Pending the report of the commission and for thirty days thereafter, it is provided (§ 3) that compensation shall not be reduced below the present standard day's wage, and, for all necessary time in excess of eight hours, employees shall be paid at a rate not less than the pro rata rate for such standard eight-hour work day.
In a sense, this may be considered as a prescription of wages. To those roads (85%) that have a ten-hour standard, the provision, so far as applicable, may be said to be a change of compensation. To those (15%) having an eight-hour standard, it is not a change.
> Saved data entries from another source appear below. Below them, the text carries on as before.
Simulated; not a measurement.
{"formula": "CoSn(BO3)2", "space_group": "R-3", "property": "lattice thermal conductivity", "of": {"temperature_K": 600}, "method": {"name": "the phonons' Boltzmann equation with three-phonon, four-phonon and isotope scattering but none by spins, and wave-like tunnelling between branches, on forces from r²SCAN+U", "program": "The DFT code, phono3py 4.13 and FourPhonon 1.3, with our own scripts for the force constants", "known_error": "In our test of r²SCAN near 300 K on 44 crystals that are bonded in three dimensions, it lay typically 13% above single crystals' measured values and 50% above polycrystals', and one in ten was off by a factor of 2. None of those was a metal or a magnet, or held hydrogen."}, "notes": ["The crystal is taken as perfectly ordered, and any mixing of its elements on one kind of site, as in a solid solution, would usually lower the conductivity, and greatly if their masses differ widely.", "The conductivity is a mean over directions, for the perfect lattice as it is at 0 K, whether or not that survives to this temperature.", "The force constants were fitted to the forces in 142 randomly displaced supercells, with Born charges found by perturbation theory with PBEsol+U, on the crystal as relaxed in that, with a U of 3.32 eV on Co.", "The forces are those of the ferromagnetic state that was calculated, at 0 K. Heat that the spins carry is left out, and so is their scattering of phonons. That scattering would lower the lattice's part, above all where the spins are disordered. In our test at 300 K, MnF₂, MnO and MnTe, and NiO and Fe₂O₃ with a U, came out at 0.7 to 1.4 times their measured conductivities, but Cr₂O₃ at 3.4 times.", "The strongest bonds set the cubic forces' share, which says little of a loosely held atom.", "The carriers' medians are weighted by the heat that each mode carries, and that of the free path needn't be the product of the other two. These medians follow whichever modes still carry the heat, so more scattering can raise them.", "Branches are counted from the lowest at each wavevector.", "The phonons' mesh has 1,089 wavevectors, and a listed mode's share of the heat is that of all its equivalent wavevectors together. The modes nearest Γ also stand for the longer waves that the mesh misses, so their shares, and those of the lowest frequencies, depend on the mesh.", "Tunnelling between branches is in the conductivity, and is left out of the shares of the heat and of the medians.", "The heat capacity and the diffusivity too are the vibrations' alone.", "Wavevectors q are in the reciprocal axes of the conventional cell.", "The values leave out spin–orbit coupling.", "The remaining notes are on the crystal's structure and ground state.", "In our tests on oxides, the gap in r²SCAN with a U missed measured ones by 0.5 eV on average, and was about as often too wide as too narrow.", "r²SCAN+U can choose the wrong magnetic order, or give one to a crystal that really has none."], "caution": "The crystal's structure or ground state is in some doubt; see the notes after the results.", "structure": {"cell": {"a": 4.735, "c": 14.918}, "sites": [["Co", "3a", 0, 0, 0], ["Sn", "3b", 0, 0, 0.5], ["B", "6c", 0, 0, 0.2482], ["O", "18f", 0.0053, 0.2933, 0.2483]], "relaxed_in": "r²SCAN+U (U = 2.3 eV on Co)", "starting_structure": "a calculated one, made by putting other elements into a structure from the Materials Project or the Crystallography Open Database and relaxing it with the learned potential PET-OMat"}, "values": {"conductivity_W_per_m_K": 7.2, "conductivity_by_axis_W_per_m_K": {"a": 7.8, "b": 7.8, "c": 5.9}, "isotopically_pure_conductivity_W_per_m_K": 7.4, "conductivity_in_100_nm_grains_W_per_m_K": 5.3, "conductivity_by_axis_within_one_100_nm_grain_W_per_m_K": {"a": 5.9, "b": 5.9, "c": 4.0}, "frequency_below_which_heat_is_carried_in_100_nm_grains_cm-1": {"50%": 109, "90%": 278}, "percent_of_heat_by_the_lowest_three_branches_in_100_nm_grains": 79, "lattice_thermal_diffusivity_mm2_per_s": 2.0, "isochoric_heat_capacity_MJ_per_m3_K": 3.62, "heat_carriers": {"median_free_path_nm": 24, "median_speed_km_per_s": 3.7, "median_lifetime_ps": 5.6, "percent_of_heat_capacity_that_carries_half_the_heat": 0.92}, "frequency_below_which_heat_is_carried_cm-1": {"50%": 94, "90%": 233}, "percent_of_heat_by_frequency_cm-1": {"0 to 50": 20, "50 to 100": 33, "100 to 150": 29, "150 to 200": 5, "200 to 250": 4, "250 to 300": 3, "300 to 350": 2, "over 350": 4}, "percent_of_heat_by_branch": {"1": 24, "2": 33, "3": 28, "4": 2, "5": 2, "6": 1, "7 to 30": 11}, "modes_that_carry_the_most_heat": [{"branch": 3, "at": "q = (1/11, 0, 0)", "equivalent_wavevectors": 6, "frequency_cm-1": 61, "speed_km_per_s": 8.1, "lifetime_ps": 13, "percent_of_heat": 5.2}, {"branch": 2, "at": "q = (1/11, 0, 0)", "equivalent_wavevectors": 6, "frequency_cm-1": 34, "speed_km_per_s": 4.7, "lifetime_ps": 35, "percent_of_heat": 4.7}, {"branch": 2, "at": "q = (1/11, 0, 1/3)", "equivalent_wavevectors": 6, "frequency_cm-1": 41, "speed_km_per_s": 3.9, "lifetime_ps": 49, "percent_of_heat": 4.1}, {"branch": 3, "at": "q = (0, 0, 1/3)", "equivalent_wavevectors": 2, "frequency_cm-1": 47, "speed_km_per_s": 6.2, "lifetime_ps": 45, "percent_of_heat": 3.9}, {"branch": 1, "at": "q = (0, 1/11, 1/3)", "equivalent_wavevectors": 6, "frequency_cm-1": 43, "speed_km_per_s": 4.0, "lifetime_ps": 29, "percent_of_heat": 2.5}, {"branch": 3, "at": "q = (0, 1/11, 1/3)", "equivalent_wavevectors": 6, "frequency_cm-1": 71, "speed_km_per_s": 6.8, "lifetime_ps": 9.4, "percent_of_heat": 2.4}, {"branch": 1, "at": "q = (1/11, 0, 1/3)", "equivalent_wavevectors": 6, "frequency_cm-1": 38, "speed_km_per_s": 3.9, "lifetime_ps": 20, "percent_of_heat": 1.6}, {"branch": 3, "at": "q = (1/11, 0, 1/3)", "equivalent_wavevectors": 6, "frequency_cm-1": 77, "speed_km_per_s": 7.3, "lifetime_ps": 5.5, "percent_of_heat": 1.6}], "heat_capacity_weighted_anharmonic_linewidth_percent_of_frequency": 2.0, "cubic_forces_at_classical_thermal_displacements_percent_of_harmonic": 18, "four_phonon_percent_of_heat_carrying_phonons_scattering": 8, "tunnelling_percent_of_conductivity": 5}, "ground_state": {"method": "r²SCAN+U", "program": "dft", "energy_above_hull_meV_per_atom": 0, "magnetic_order": "ferromagnetic", "kind_of_order_is_decided_in_this_method": false}, "notes_on_the_results": {"notes": ["The conductivity would be 8% higher without four-phonon scattering, and 1% higher in the relaxation-time approximation.", "Our own correction for the longest sound waves, which phono3py's mesh samples poorly, gives 12% of the conductivity.", "The grains' walls are taken to scatter every phonon. The conductivity in grains includes 0.39 W/(m K) of tunnelling, which was calculated again with the walls' scattering added to the modes' widths. The values by axis within one grain include tunnelling.", "Tunnelling isn't calculated again for the mean values without four-phonon scattering and with one isotope of each element, but is held at 0.39 W/(m K).", "By the fitted force constants, the lowest optical mode at Γ is 197 cm⁻¹, with 40% of its kinetic energy on Co, 30% on Sn and 29% on O; and the lowest mode of the waves that double the cell, at q = (0, 0, 3/2), is 97 cm⁻¹, moving the atoms mostly perpendicular to c, with 62% of its kinetic energy on Sn and 31% on O. A mode can be low because its atoms are heavy, so these shares needn't show which atom is held most loosely.", "A separate calculation of its harmonic spectrum, by frozen waves, found no imaginary mode at its own wavevectors.", "The remaining notes are on the crystal's structure and ground state.", "The magnetic order is undecided, since the lowest states are too close to rank with confidence."]}, "run_times": {"this_property": ["Drawing of randomly displaced supercells: 2 s on 4 vCPUs (AMD EPYC).", "r²SCAN+U single point, 122 runs (spin-polarised): from 10 s (40 atoms, 12 k-points) to 2.1 min (50 atoms, 9 k-points) on 16 vCPUs, summing to 49 min.", "r²SCAN+U single point, 24 runs (30 atoms, spin-polarised): from 22 s (9 k-points) to 35 s (12 k-points) on 4 vCPUs (AMD EPYC), summing to 11 min.", "PBEsol+U single point, 5 runs (10 atoms, spin-polarised): from 6 s (4×4×4 k-mesh, light settings) to 14 s (432 k-points) on 4 vCPUs (AMD EPYC), summing to 44 s.", "PBEsol+U search for the lowest filling of the orbitals, 2 runs (10 atoms, 25 k-points, spin-polarised, light settings): 3 to 9 s each on 4 vCPUs (AMD EPYC).", "PBEsol+U relaxation (10 atoms, 100 k-points, spin-polarised, 6 steps): 14 s on 4 vCPUs (AMD EPYC).", "PBEsol+U single point with band energies (10 atoms, 432 k-points, bands at 138 k-points, spin-polarised): 9 s on 16 vCPUs (AMD EPYC).", "PBEsol+U single point with band energies (10 atoms, 432 k-points, bands at 32 k-points, spin-polarised): 14 s on 4 vCPUs (AMD EPYC).", "PBEsol+U DFPT permittivity and Born charges with their ground state (10 atoms, 100 k-points, 144-point k-mesh for the field's response in a reduced basis, 600-point k-mesh for the sum of the electric susceptibility, spin-polarised): 81 s on 16 vCPUs (AMD EPYC).", "phono3py and FourPhonon, phonon Boltzmann transport with three-phonon scattering and randomly sampled four-phonon processes, after a fit of force constants to given forces (10 atoms, 1,089 three-phonon q-points): 4.1 min on 16 vCPUs (Intel Xeon).", "Together these used 15 vCPU-hours."]}}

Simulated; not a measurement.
{"series": "Adsorption of HCOOH on H-ended (100) faces", "what_changes": "the semiconductor", "about": "These values are gathered from the members' own records, and the series may have further members that aren't given here. A pair of members is compared in the methods that have both. The methods disagree on it if two put it in opposite orders, each by more than any stated margin, and it's otherwise too close to tell if one is within that margin. Signs are counted likewise. A percentage is null where the mean size is within the margin. Agreement between methods doesn't show that they're right.", "quantities": [{"quantity": "adsorption energy, in eV", "methods_and_checks": ["Plane-wave PAW DFT, with one adsorbate in a periodic slab's cell. A learned potential proposed the poses, r²SCAN+rVV10 relaxed the best, and the other functionals took its lowest structure, which they relaxed again on metals and left as it was elsewhere, so another form may be lower in them. Each value is for the lowest structure found in which the adsorbate stays whole, counted from the clean slab and the free adsorbate, and is negative for binding. A member that reacted in every start has no such value, and is missing. Reactions weren't searched for and no barrier was calculated, so a member with no remark on a lower product may be only metastable too. Members can also differ in their cell, as each one's coverage shows, and unlike surfaces in their slab's thickness and in how fully they're ended."], "members": [{"member": "diamond(100)-(2×1), with one H on each dimer atom", "note": "1.0 per nm²; no bond to the surface; its class is unchecked against measurements", "r²SCAN+rVV10": -0.27, "rev-vdW-DF2": -0.2, "RPBE-D3": -0.25, "HSE06-D3": -0.24, "ωB97M-V": -0.28}, {"member": "Si(100)-(2×1), with one H on each dimer atom", "note": "0.8 per nm²; no bond to the surface; the search also met a lower product of a reaction, at -1.14 eV in r²SCAN+rVV10; its class is unchecked against measurements", "r²SCAN+rVV10": -0.31, "rev-vdW-DF2": -0.28, "RPBE-D3": -0.22, "HSE06-D3": -0.31, "ωB97M-V": -0.36}, {"member": "Si₀.₅Ge₀.₅(100)-(2×1), with one H on each dimer atom", "note": "0.8 per nm²; no bond to the surface; the search also met a lower product of a reaction, at -1.10 eV in r²SCAN+rVV10; its class is unchecked against measurements", "r²SCAN+rVV10": -0.33, "rev-vdW-DF2": -0.29, "RPBE-D3": -0.25, "HSE06-D3": -0.33, "ωB97M-V": -0.37}, {"member": "Ge(100)-(2×1), with one H on each dimer atom", "note": "0.8 per nm²; no bond to the surface; its class is unchecked against measurements", "r²SCAN+rVV10": -0.34, "rev-vdW-DF2": -0.29, "RPBE-D3": -0.26, "HSE06-D3": -0.34, "ωB97M-V": -0.37}], "agreement": {"margin": 0.05, "all methods": {"on_each_member's_sign": {"agree": 4, "disagree": 0}, "on_each_pair's_order": {"agree": 0, "disagree": 0, "too_close_to_tell": 6}}, "rev-vdW-DF2 against r²SCAN+rVV10": {"on_each_member's_sign": {"agree": 4, "disagree": 0}, "on_each_pair's_order": {"agree": 2, "disagree": 0, "too_close_to_tell": 4}, "mean_difference": 0.0475, "mean_absolute_difference_as_percent_of_the_mean_size": 15.2, "mean_absolute_difference_in_changes_between_members_as_percent_of_their_mean_size": null}, "RPBE-D3 against r²SCAN+rVV10": {"on_each_member's_sign": {"agree": 4, "disagree": 0}, "on_each_pair's_order": {"agree": 0, "disagree": 0, "too_close_to_tell": 6}, "mean_difference": 0.0675, "mean_absolute_difference_as_percent_of_the_mean_size": 21.6, "mean_absolute_difference_in_changes_between_members_as_percent_of_their_mean_size": null}, "HSE06-D3 against r²SCAN+rVV10": {"on_each_member's_sign": {"agree": 4, "disagree": 0}, "on_each_pair's_order": {"agree": 2, "disagree": 0, "too_close_to_tell": 4}, "mean_difference": 0.0075, "mean_absolute_difference_as_percent_of_the_mean_size": 2.4, "mean_absolute_difference_in_changes_between_members_as_percent_of_their_mean_size": null}, "ωB97M-V against r²SCAN+rVV10": {"on_each_member's_sign": {"agree": 4, "disagree": 0}, "on_each_pair's_order": {"agree": 2, "disagree": 0, "too_close_to_tell": 4}, "mean_difference": -0.0325, "mean_absolute_difference_as_percent_of_the_mean_size": 10.4, "mean_absolute_difference_in_changes_between_members_as_percent_of_their_mean_size": null}}}]}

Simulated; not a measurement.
{"formula": "Sc2HfZrAs4", "space_group": "P2/m", "property": "orbital make-up of the electronic states", "method": {"name": "r²SCAN, with Löwdin's projections of the states", "program": "our DFT code", "known_error": "In our tests on 61 crystals, our DFT code and VASP agreed within 0.05 eV on a centre and 1 point on a share nine times in ten, but another choice of orbitals often changes a share by 10 to 60% of itself, and typically moves a centre by 0.1 eV, or by 0.3 for an early metal's d and 0.7 for a metal's p."}, "notes": ["Our DFT code projects the states on free atoms' orbitals, made orthogonal by Löwdin's method, and our own script averages over energy, so counts and shares are approximate.", "A shell's centre is the mean energy of the middle 80% of its filled states, over all its element's atoms, and its marks are the means around their 10% and 90% points. Its count includes its share of the bonds, so a formally empty shell has one too.", "Energies are from the Fermi level, and states are counted down to −17 eV. A shell may have gaps between its marks, so its centre is a mean and needn't be a level. Weight in a distant band can pull a mark far out, and the centre too.", "Densities of states are of both spins, and are converged to about 5%, except beside narrow peaks and in dips. Those at the Fermi level are averaged over about 0.1 eV, so beside a steep edge they take in its tail.", "The rest of the states lies in shells that aren't named, such as most elements' outer s, or in no orbital, as between the atoms. Most metals' empty p shells aren't projected on, so their neighbours' counts and shares take in part of that weight.", "The d shell of Sc is wide enough to take in part of the neighbours' states, so its weight in the filled states and at the Fermi level can be too high.", "These states are calculated without spin–orbit coupling, which would split Hf 5d."], "structure": {"cell": {"a": 6.655, "b": 3.842, "c": 6.69, "beta": 109.39}, "sites": [["Sc", "1a", 0, 0, 0], ["Sc", "1e", 0.5, 0.5, 0], ["Hf", "1f", 0, 0.5, 0.5], ["Zr", "1g", 0.5, 0, 0.5], ["As", "2m", 0.2477, 0, 0.7495], ["As", "2n", 0.2476, 0.5, 0.249]], "relaxed_in": "r²SCAN", "starting_structure": "a calculated one from the Alexandria database"}, "values": {"filled_shells": {"Sc 3d": {"electrons_per_atom": 1.9, "centre_eV": -3.13, "lower_mark_eV": null, "upper_mark_eV": -0.7}, "Hf 5d": {"electrons_per_atom": 3.0, "centre_eV": null, "lower_mark_eV": null, "upper_mark_eV": -0.8}, "Zr 4d": {"electrons_per_atom": 3.0, "centre_eV": -3.35, "lower_mark_eV": null, "upper_mark_eV": -0.5}, "As 4s": {"electrons_per_atom": 1.5, "centre_eV": -11.72, "lower_mark_eV": -12.5, "upper_mark_eV": -10.5}, "As 4p": {"electrons_per_atom": 3.9, "centre_eV": -3.72, "lower_mark_eV": -5.4, "upper_mark_eV": -2.2}}, "states_at_the_fermi_level_per_eV_per_atom": 0.42, "mean_states_per_eV_per_atom_in_ranges_from_the_fermi_level": {"−1.5 to 0 eV": 0.19, "−0.3 to 0 eV": 0.35, "0 to 0.3 eV": 0.41, "0 to 1.5 eV": 0.65}, "shares_at_the_fermi_level_percent": {"Zr 4d": 31, "Sc 3d": 28, "Hf 5d": 22, "As 4p": 13, "As 4s": 1, "the rest": 5}, "states_at_the_fermi_level_per_eV_per_atom_of_its_element": {"Sc 3d": 0.48, "Hf 5d": 0.76, "Zr 4d": 1.04, "As 4s": 0.007, "As 4p": 0.11}}, "ground_state": {"method": "r²SCAN", "program": "our DFT code", "energy_above_hull_meV_per_atom": 17, "magnetic_order": "none"}, "notes_on_the_results": {"notes": ["Part of Hf 5d lies far down, among the s bands, which pull its lower mark down to −9.4 eV, and can pull its centre too, which comes out at −3.74 eV, so neither is given as a value.", "Part of Sc 3d lies far down, among the s bands, which pull its lower mark down to −8.0 eV, so that isn't given as a value.", "Part of Zr 4d lies far down, among the s bands, which pull its lower mark down to −8.3 eV, so that isn't given as a value.", "Within 1.5 eV of the Fermi level the density of states, per eV and atom and averaged over about 0.1 eV, is highest (1.09) at the upper end of that range. Within 1.5 eV of the Fermi level it is lowest (0.10) at −1.25 eV."]}, "run_times": {"this_property": ["Our DFT code, r²SCAN single point with density of states (8 atoms, 324 k-points, 2,057-point k-mesh for the density of states): 35 s on 16 vCPUs (AMD EPYC)."]}}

The effort of the law is to secure an eight-hour day service, and the "penalty of payment for overtime service," to quote the Government's brief, "is imposed in order to enforce obedience to the eight-hour provision, as far as practicable."
But even if § 3 be given a broader effect, it would not give character to the whole act and make it the exertion of power to establish permanently a rate of wages. To so consider it would, I think, be contrary to the intention of Congress, and convert the expediency for a particular occasion and condition into the rule for all occasions and conditions.
So far as the fate of the pending appeal is concerned, it is not of much importance whether the act be held to be an "hours of service" law or a "wage regulating" law; but one may be regarded as having consequences that the other has not. To a carrier, a wage law is but an item in its accounts, and requiring, it may be, an adjustment of its [p364] operations, the expense to be recompensed through its rates. If it be said that rates cannot be changed at will, but only by permission of authority, I cannot think that permission will not be given if it be necessary to fulfill the command of the law. Indeed, if not given, the law might encounter constitutional restriction.
To an employee, a wage law may be of more vital consequence, be of the very essence of his life, involving factors -- many and various -- which he alone can know and estimate, and which, besides, might not have an enduring constancy and be submissive to a precedent judgment. There well might be hesitation to displace him and substitute the determination of the law for his action.
I speak only of intention; of the power, I have no doubt. When one enters into interstate commerce, one enters into a service in which the public has an interest, and subjects one's self to its behests. And this is no limitation of liberty; it is the consequence of liberty exercised, the obligation of his undertaking, and constrains no more than any contract constrains. The obligation of a contract is the law under which it is made, and submission to regulation is the condition which attaches to one who enters into or accepts employment in a business in which the public has an interest.
I concur in the answer of the opinion to the contentions of inequality of the law and the deprivation of the carriers of due process.